I decided to put my own countdown together. I’m counting down my most memorable moments of this year.
10. This year started off with me wanting to buy my first piece of furniture, a bed.
In years past, I’d taken in very nice hand-me-down couches, tables and, yes, a bed. This was the year I was finally going to buy my own. It was a big step for me. I’d saved up enough money and decided on a style I liked. The final choice came from Hardiman & Son in downtown Salisbury.
When the movers brought in my bed and it was all set up, I did what any girl would do who’d just bought a nice queen-sized bed … I jumped up and down on it like a 2-year-old jacked up on sugar. I rolled around on the mattress like I was making snow angels.
Then I took a breather because I realized I’m not that in shape. It was heaven, but most of all, it was mine.
9. Jan. 20, 2009, the day the first African-American president was sworn into office. When Barack Obama won the election in November, I was excited like many others, but it didn’t quite sink in. I even heard them pronounce on election night that Obama had won. But it wasn’t until January, when he raised his right hand and placed his left one on the Holy Bible, that it clicked for me. I’m sure I will be one of those grannies who tells her grandkids, “Baby, I remember when we got our nation’s first black president.”

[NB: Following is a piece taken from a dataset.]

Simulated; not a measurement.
{"formula": "Cu3AlTe4", "space_group": "P-43m", "property": "relaxed structure and formation energy", "method": {"name": "r²SCAN", "program": "dft", "known_error": "On compounds other than oxides and halides in our tests, it missed measured formation enthalpies by 0.06 eV per atom and volumes by 1.6% on average. Its competing phases and elements may have used any of our builds. Put on one zero, their energies agreed within 0.13 meV per atom in nine of ten, but about one magnetic run in fifty ended in another state."}, "notes": ["A learned potential took the relaxation's first steps, and DFT finished it. No distortion of lower symmetry was looked for, except any that an order of spins or orbitals brings, so the crystal may be unstable against one.", "The values with spin–orbit coupling rest on a further run, with no atom moved. All the others leave it out.", "The hull is built from a list of measured and predicted phases of these elements, in the same method. Most of those were relaxed by a learned potential and then loosely by DFT, which in a few left the potential's cell as it was.", "In our tests the cohesive energies of 22 transition metals missed by 0.4 eV per atom on average, and a compound carries its elements' errors in proportion.", "The states at the Fermi level are averaged over about 0.1 eV.", "The formation energy is relative to fcc Cu, fcc Al and trigonal Te."], "structure": {"cell": {"a": 5.829}, "sites": [["Cu", "3c", 0, 0.5, 0.5], ["Al", "1b", 0.5, 0.5, 0.5], ["Te", "4e", 0.2345, 0.2345, 0.2345]], "relaxed_in": "r²SCAN", "before_relaxation": {"source": "a calculated one from the Alexandria database", "space_group": "P-43m", "cell": {"a": 5.842}, "sites": [["Cu", "3c", 0, 0.5, 0.5], ["Al", "1b", 0.5, 0.5, 0.5], ["Te", "4e", 0.2312, 0.2312, 0.2312]]}}, "values": {"formation_energy_eV_per_atom": -0.202, "energy_above_hull_meV_per_atom": 56, "cohesive_energy_eV_per_atom": 3.25, "band_gap_eV": 0.0, "states_at_fermi_level_per_eV_per_atom": 0.65, "unenhanced_sommerfeld_coefficient_mJ_per_K2_per_mol_of_atoms": 1.54, "density_g_per_cm3": 6.1, "volume_Å3_per_atom": 24.76, "magnetic_order": "none", "formation_energy_with_spin_orbit_eV_per_atom": -0.2, "band_gap_with_spin_orbit_eV": 0.0, "states_at_fermi_level_with_spin_orbit_per_eV_per_atom": 0.59, "dimensions_of_bonding": 3, "is_polar": false, "nearest_neighbours_Å": {"Cu–Te": 2.58, "Al–Te": 2.68}, "neighbours": {"Cu": "4 Te at 2.58 Å and 2 Al at 2.91 Å [CuTe₄ tetrahedron, angles 106 to 116°]", "Al": "4 Te at 2.68 Å and 6 Cu at 2.91 Å [AlTe₄ tetrahedron]", "Te": "3 Cu at 2.58 Å and 1 Al at 2.68 Å"}, "lowest_mixture_of_other_formulas": [{"formula": "CuTe", "space_group": "C2/m", "share_of_atoms": 0.5, "formation_energy_eV_per_atom": -0.091, "structure_is_from": "our own calculations"}, {"formula": "CuAlTe2", "space_group": "I-42d", "share_of_atoms": 0.5, "formation_energy_eV_per_atom": -0.425, "structure_is_from": "the Materials Project"}], "energy_above_that_mixture_meV_per_atom": 56}, "notes_on_the_results": {"notes": ["Through its 4 Te, Cu shares edges with 2 Al, and corners with 8 Cu (Cu–Te–Cu 106°). Through its 4 Te, Al shares edges with 6 Cu.", "Another structure of this formula, one built by analogy with a form of Cu₃AlSe₄, in space group I-42m, lies 44 meV per atom below the crystal. That structure has a formation energy of −0.246 eV per atom and 26.2 Å³ per atom, and is listed with 8 atoms in its primitive cell. On its own mesh of k-points, that structure's gap is zero in r²SCAN.", "The CuTe in the mixture lies 12 meV per atom below a measured form, which is in space group Pmmn (COD 1526237).", "No lower state came from starting with parallel spins."]}, "run_times": {"relaxation_and_ground_state": ["The learned potential PET-MAD, first guess at the structure, which DFT may not use (8 atoms): 9 s on 4 vCPUs (AMD EPYC).", "r²SCAN single point, 5 runs (8 atoms): from 6 s (256 k-points, light settings) to 18 s (54 k-points, spin-polarised) on 4 vCPUs (AMD EPYC), summing to 53 s.", "r²SCAN relaxation (8 atoms, 256 k-points, 3 steps): 12 s on 4 vCPUs (AMD EPYC).", "r²SCAN single point with band energies (8 atoms, 256 k-points, bands at 72 k-points): 14 s on 4 vCPUs (AMD EPYC).", "r²SCAN single point with density of states (8 atoms, 5×5×5 k-mesh, 10×10×10 k-mesh for the density of states): 9 s on 4 vCPUs (AMD EPYC).", "r²SCAN+SOC single point with density of states (8 atoms, 5×5×5 k-mesh, 10×10×10 k-mesh for the density of states): 14 s on 16 vCPUs (AMD EPYC).", "Together these used 10 vCPU-minutes."]}}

8. I attended my first black-tie affair. Well, actually it was black and gold, the color scheme. I’ve traveled all over the world and had many experiences as a journalist, but my first formal event was my uncle Mitchell’s 50th birthday bash. He’ll probably kill me for saying he’s 50. (You still love me, right Mitch?)
This was a special time with family. There were wardrobe changes (Mitchell), a limo, champagne, balloons, dancing and shrimp cocktail. (I love shrimp!) One thing is for sure, my uncle sure knows how to do it BIG.7. I try to give back in little ways throughout the year, whether it’s giving blood, volunteering or making donations for various charities.
This year, as I’ve done in the past, a couple of my friends and I participated in the Charlotte AIDS walk.
We raised just more than $1,000. We also walked 2 miles through Charlotte’s historic Fourth Ward district. The money supports local efforts for research and education into AIDS and HIV.
Next year, we are returning to do it bigger and better and raise even more money. Get your checkbooks ready.
6. I conquered my fears, sorta. I learned to swim and play nice with dogs.
As long as I can remember, I’ve always been afraid of the water. I’ve been to the ocean, but have only gone waist deep. My 9-year-old niece taught me how to swim and I’m working on becoming a much stronger swimmer.
I guess you could call it cynophobia, fear of dogs. I call it “running-fast-as-you-can-phobia” or “sweat-on-my-brow-phobia,” but I digress.
I’ve always been afraid of dogs, from Great Danes to Chihuahuas. It didn’t matter. But this year, I participated in the Humane Society’s dog wash. It was fabulous, as my best friend Jessica Brown would say.
I think I’ll do it again. Call me, Jane (Hartness with the Humane Society).
5. Hi. I’m Shavonne. I’m the health reporter. The Post has gone through a few changes this year. One of them was switching reporter beats. My beat used to be crime and courts. I loved it. And as morbid as that may sound, it’s true.
I have found an appreciation for this new job assignment of mine. I am finally at a place where I can say I enjoy it. Maybe by next year, I’ll get the hang of it.
4. Fun, family, mayhem and foolishness. My mother’s brother, Morris, and his wife, Fannie, celebrated being married for 40-plus years and they invited the whole family. It was a like a mini-family reunion. We danced, we ate and we laughed. Aaah, there’s nothing like family. My family knows how to have a good time; see No.8.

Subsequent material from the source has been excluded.